Abstract: "How do you write 'good' code?
How do you write maintainable code?
How do you write code that your colleagues can understand, use and modify safely, without risk of it breaking?
Importantly, how can you do this in a professional environment where there is rarely the luxury of extra time for 'a big clean up'?
These questions are by no means trivial and the issues they touch can be just as important to a team of Data Scientists as the analysis and algorithms they are producing.
In fact it is a real surprise that these matters rarely get more than a short mention in the training of a Data Scientist.
Well, the community of software developers has been pondering these questions for a long time and have come up with various different answers.
'Test Driven Development' is one answer, formalised by Kent Beck in the 1990s.

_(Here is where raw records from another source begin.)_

DFT results

| crystal | space group | case | functional | remark | mean atomic volume [A^3/atom] | experimental value |
|---|---|---|---|---|---|---|
| orthorhombic Sc5SeS4 | Immm | - | PET-OMAD-S (machine-learned potential) | - | 18 | - |
| cubic LiNbIrAl | F-43m | - | PET-OMat-S+D3(BJ) (machine-learned potential) | - | 14 | - |
| monoclinic Hf5Zr3Pt2Cu2 | Cm | at 6 GPa | PET-MAD-S 1.6 (machine-learned potential) | - | 18 | - |
| orthorhombic Fe3Pt4Ga | Pmmm | - | DFT-PBEsol | - | 14 | - |
| trigonal Ba3Fe2PbO9 | P-3m1 | - | DFT-r2SCAN | not the ground state | 13 | - |
| monoclinic Sc6Co3AsP2 | C2 | at 5 GPa | PET-MAD-S 1.6 (machine-learned potential) | - | 16 | - |
| monoclinic Cs2BaCd2S4 | C2/m | - | DFT-PBEsol | - | 31 | - |
| monoclinic In3Ga4AlAs8 | Pm | - | PET-OMAD-S (machine-learned potential) | - | 25 | - |
| tetragonal In5PAs4 | I-4 | at 3 GPa | PET-OMat-S (machine-learned potential) | - | 27 | - |
| cubic La2TiAlSe6 | Fm-3m | - | PET-OMat-S (machine-learned potential) | - | 24 | - |
| hexagonal Y3Co2Sn4 | P-6 | - | r2SCAN+rVV10 | - | 21 | - |
| rhombohedral Ta2Co3NiSi6 | R3m | at 3 GPa | PET-OMAD-S (machine-learned potential) | - | 13 | - |
| monoclinic CaGa4O7 | C2/c | - | PET-OMAD-S+D3(BJ) (machine-learned potential) | - | 13 | volume = 13.36 Å³/atom (diffraction) |
| Ta3Rh5 | Cmmm | +2.4% biaxial strain in the (010) plane | DFT-r2SCAN | - | 16 | - |
| Ge4SSeTe2 | C2/m | - | DFT-PBEsol | - | 23 | - |
| orthorhombic LaInHgS3 | Cmcm | -0.5% uniaxial strain along [100] | DFT-PBEsol | - | 27 | - |
| Al5Ga2P6As | R3m | at 4 GPa | DFT-PBEsol | - | 20 | - |
| anosovite-type tantalum(V) nitride | - | +1% biaxial strain in the (100) plane | DFT-r2SCAN | - | 13 | unstrained Ta3N5 (Cmcm): volume = 12.82 Å³/atom (diffraction) |
| NpOs2Si2 | I4/mmm | - | DFT-PBEsol | - | 16 | - |
| tetragonal CaCoAgSi2 | I-4m2 | - | SevenNet-0 (machine-learned potential) | - | 17 | - |
| monoclinic AuBiTe | C2/c | - | DFT-HSE06 | - | 30 | - |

In this live coding session Robert Hardy will code up a simple Bayesian classifier in Python, using a TDD approach.
That in itself will be interesting to people unfamiliar with the principles behind a Bayesian classifier.

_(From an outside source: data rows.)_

PET-OMAD-S (machine-learned potential) run on CdSnSTe (P2/m) finished: bulk modulus B = 54 GPa
rVV10 run on TiSnS2Se2 (Cm), -2.4% uniaxial strain along [010] finished: density of electronic states g(E) within roughly 0.2 eV on either side of the Fermi level = 0.199 states/eV per atom, strain-induced change in total energy = 4.202 meV atom⁻¹, uniaxial stress σ (positive in tension) = -2.413 GPa
CHGNet 0.3.0 (machine-learned potential) run on Ca2PtAu (Amm2), under uniaxial strain of +2.4% in the [100] direction finished: average volume per atom = 25 A^3/atom
hybrid DFT (HSE06) run on MgHfPtZn (P4_2/mmc), (001) plane strained biaxially by +2.4% finished: average volume per atom = 18 A^3/atom
ωB97X run on NaBiTi2O6 (C2/m) finished: calculated smallest direct gap = 8.562 eV [experiment: NaBiTi2O6 (alloy, R3c): band gap 3.26 eV (diffuse reflectance)]
DFT (r2SCAN) run on TaTiMoPd (P4mm), +3% shear, axes [100] and [001] finished: average nearest-neighbor distance ⟨dNN⟩ = 2.707 Å, minimum first-shell distance around Mo = 2.691 Å, distance from Mo to its farthest first-shell neighbor = 3.224 Å
SCAN0 run on ordered Zn0.75Hg0.25Se (Cm) finished: calculated band-gap energy = 2.3 eV
hybrid DFT (HSE06) run on zinc-blende BeS (F-43m), +1.5% biaxial strain in the (111) plane, other dimensions held finished: calculated band-gap energy = 4.1 eV [experiment: unstrained BeS (F-43m): band gap 5.5 eV]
Computed values

With r2SCAN+rVV10, we obtain for a freestanding (011)-oriented ZrO2 thin film 10 cation layers thick, cut from the ferroelectric orthorhombic Pca2_1 phase (bulk polarization along c, pristine surfaces, named by the polarization of the unrelaxed slab) (remark: this method missed its lab check; the film left that phase as it relaxed, and what it became depends on the search) an interlayer relaxation between cation layers 7 and 8 relative to the bulk (numbered from the positive polar surface) of -27.7 %, an interlayer relaxation between cation layers 8 and 9 relative to the bulk (numbered from the positive polar surface) of 39.5 % and an interlayer relaxation between cation layers 9 and 10 relative to the bulk (numbered from the positive polar surface) of -36.7 %. Calculations on a substrate-free Hf0.5Zr0.5O2 film 8 cation layers thick, cut parallel to the (011) plane of the monoclinic P21/c crystal (Hf and Zr planes interleaved one by one, +3% applied biaxial strain, both faces bare) with r2SCAN+rVV10 (remark: this method missed its lab check) yield an interlayer relaxation between cation layers 7 and 8 relative to the bulk (numbered from the surface with the higher vacuum level) of -22.6 %.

However, Robert will really be showing how the TDD approach offers a framework that can improve our chances of delivering good code that we can be proud to share with our colleagues.
Bio: Robert Hardy has spent over 12 years working in the finance industry as a quant. He likes to build full-stack numerical applications -- from data pipelines to mathematics to UI -- and has done this mostly in Python and Elm recently.
Robert is the organizer of Full Stack Quants, a meeting of like minds held monthly at Code Node in central London.